Laboratoire d'informatique de l'École polytechnique

Talk by Jennifer Welch: «Message-Passing Implementations of Shared Data Structures»

Speaker: Jennifer Welch
Location: Room Gilles Kahn, Bâtiment Turing, École polytechnique
Date: Wed, 7 Nov 2018, 14:00-15:00

We have the pleasure to announce a seminar by Jennifer Welch (Texas A&M University) about her work on Message-Passing Implementations of Shared Data Structures.

Abstract: Distributed storage, or shared data, is a vital mechanism for communication among processes in distributed systems, and facilitates the development of higher-level applications. Although shared data is a convenient abstraction, it is not generally provided in large-scale distributed systems. Instead, processes keep individual copies of the data, and communicate by sending messages to keep the copies consistent. After providing background on this topic, we will focus (separately) on two intriguing aspects: systems that experience churn, where the set of participating processes changes dynamically; and target data structures whose specifications are relaxed.

We will present a recent algorithm for implementing a shared register in a dynamic system with ongoing churn that works in an asynchronous system. The algorithm is correct as long as the number of processes entering and leaving during a fixed time interval is at most a constant fraction of the current system size. The algorithm tolerates process crashes as long as the number of failed processes in the system is at most a constant fraction of the current system size. We also show a lower bound on the crash-resilience for this problem. This work is by Attiya, Chung, Ellen, Kumar, and Welch.

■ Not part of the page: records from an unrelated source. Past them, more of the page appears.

These calculated values have been blurred a little, so none is exact

hafnium oxide (HfO2) (space group Pca2_1), La(Hf)–Sc(Hf) by approximate HSE06 hybrid DFT (remark: the host may rearrange around La_Hf–Sc_Hf(0)) -> pairing energy (La(Hf)^× + Sc(Hf)^× → (La(Hf)–Sc(Hf))^×, energy cost of separating the pair) 1.04 eV
4H-silicon carbide, Ge(Si)–O(i) by approximate HSE06 hybrid DFT -> pairing energy (Ge(Si)^× + O(i)′′ → (Ge(Si)–O(i))′′, energy cost of separating the pair) -0.19 eV
monoclinic ZrO2 (space group P21/c), Al on Zr's site next to C on O's site by approximate HSE06 hybrid DFT -> pairing energy (Al(Zr)′ + C(O)^•• → (Al(Zr)–C(O))^•, energy cost of separating the pair) 2.22 eV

Calculated results with some random noise added

θ-Al₂O₃ [C2/m, No. 12], migration of the Br interstitial, singly negative by approximate r²SCAN (remark: In r2SCAN a form with the displaced host atom further from the guest, or the host further rearranged, lies up to 0.5 eV below the lowest compact form) → migration barrier along [0 1 0] 1.69 eV
4H-SiC [P63mc], S on C's site next to a vacancy of C by approximate HSE06 → binding energy of the complex (positive means attraction) for neutral defects 3.51 eV
monoclinic HfO₂ [P2₁/c, No. 14], pair made of a Ca dopant on a Hf site and an O vacancy by approximate HSE06 (remark: the host may rearrange around Ca_Hf–v_O(+2); a lower state of Ca_Hf–v_O(+2) may be missing; the host may rearrange around Ca_Hf(0)) → binding energy of the complex (positive means attraction) for Fermi level at the host's own trapped hole's level 1.03 eV
ZnSe [F-43m], Hf migration by the interstitial mechanism, zinc-blende, charge +2 by approximate r²SCAN → ΔEm for 3D migration 0.54 eV
rutile GeO₂, pair made of an As dopant on a Ge site and an O vacancy by approximate HSE06 → E(3+/+) - E_VBM 1.81 eV
Si, pair made of substitutional C and N at an interstitial site by approximate HSE06 → binding energy of the complex (positive means attraction) for (C_Si–Nᵢ) (q = 0) formed from C_Si (q = 0) + Nᵢ (q = 0) 1.07 eV
ordered Hf₀.₅Zr₀.₅O₂ [Pc, No. 7], pair made of a Ga dopant on a Hf site and an O vacancy, compositionally ordered alloy by approximate HSE06 (remark: some electrons of Ga_Hf(-3) may be the host's own; the host may rearrange around Ga_Hf(-3)) → binding energy of the complex (positive means attraction) for Fermi level at the conduction band minimum 0.67 eV
α-SnO [P4/nmm], Ga on Sn's site next to K on Sn's site by approximate HSE06 → binding energy of the complex (positive means attraction) for Fermi level at the valence band maximum 0.61 eV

Machine-learning estimates, not calculations

Task: estimate the ML-HSE06 result for a Hf_O substitution paired with substitutional Y on the Hf sublattice in monoclinic HfO2 (remark: shallow levels aren't counted).
Answer: depth of the -2/-3 level below the CBM 0.19 eV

Machine-learning estimates, not calculations

Crystal & Theory & Ideal work of separation (W$_{sep}$) [J/m^2] \\
\hline
cubic V$_{3}$Sn(110)/L12 PaIr$_{3}$(110) stack & ML-r2SCAN+rVV10 & 6.58 \\
3C-Ag(100)/tetragonal NbPd$_{3}$(112) stack & ML-r2SCAN+rVV10 & 2.8 \\
cubic LuRh$_{2}$(110)/A15 W(100) stack & ML-r2SCAN+rVV10 & 5.15 \\
Pca21 HfO2(110) on P2/c InNbO4(110) & ML-r2SCAN+rVV10 & 3.12 \\
cubic ZrN(100)/monoclinic Pt$_{5}$Se$_{4}$(001) stack & ML-r2SCAN+rVV10 & 2.04 \\
monoclinic TiO(001)/hexagonal WC(11$\bar{2}$0) stack & ML-r2SCAN+rVV10 & 3.22 \\
bct In(110)/orthorhombic SrSn(111) stack & ML-r2SCAN+rVV10 & 1.03 \\
tetragonal Ta$_{4}$N$_{5}$(100)/tetragonal CoPt(100) stack & ML-r2SCAN+rVV10 & 3.05 \\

Finally, we will consider distributed implementations of shared data structures with relaxed specifications. Strongly consistent implementations of shared objects with strict semantics are provably expensive, fueling interest in relaxations. A data type relaxation adds a small amount of non-determinism to the specification which can reduce the required frequency of expensive synchronization. We will present recent algorithms for different kinds of relaxed queues as well as lower bounds on the worst-case and amortized operation latency for the problem. Our results show that the algorithms are asymptotically optimal and that there is an inherent complexity gap between different levels of relaxation. This work is by Byrnes, Talmage, and Welch.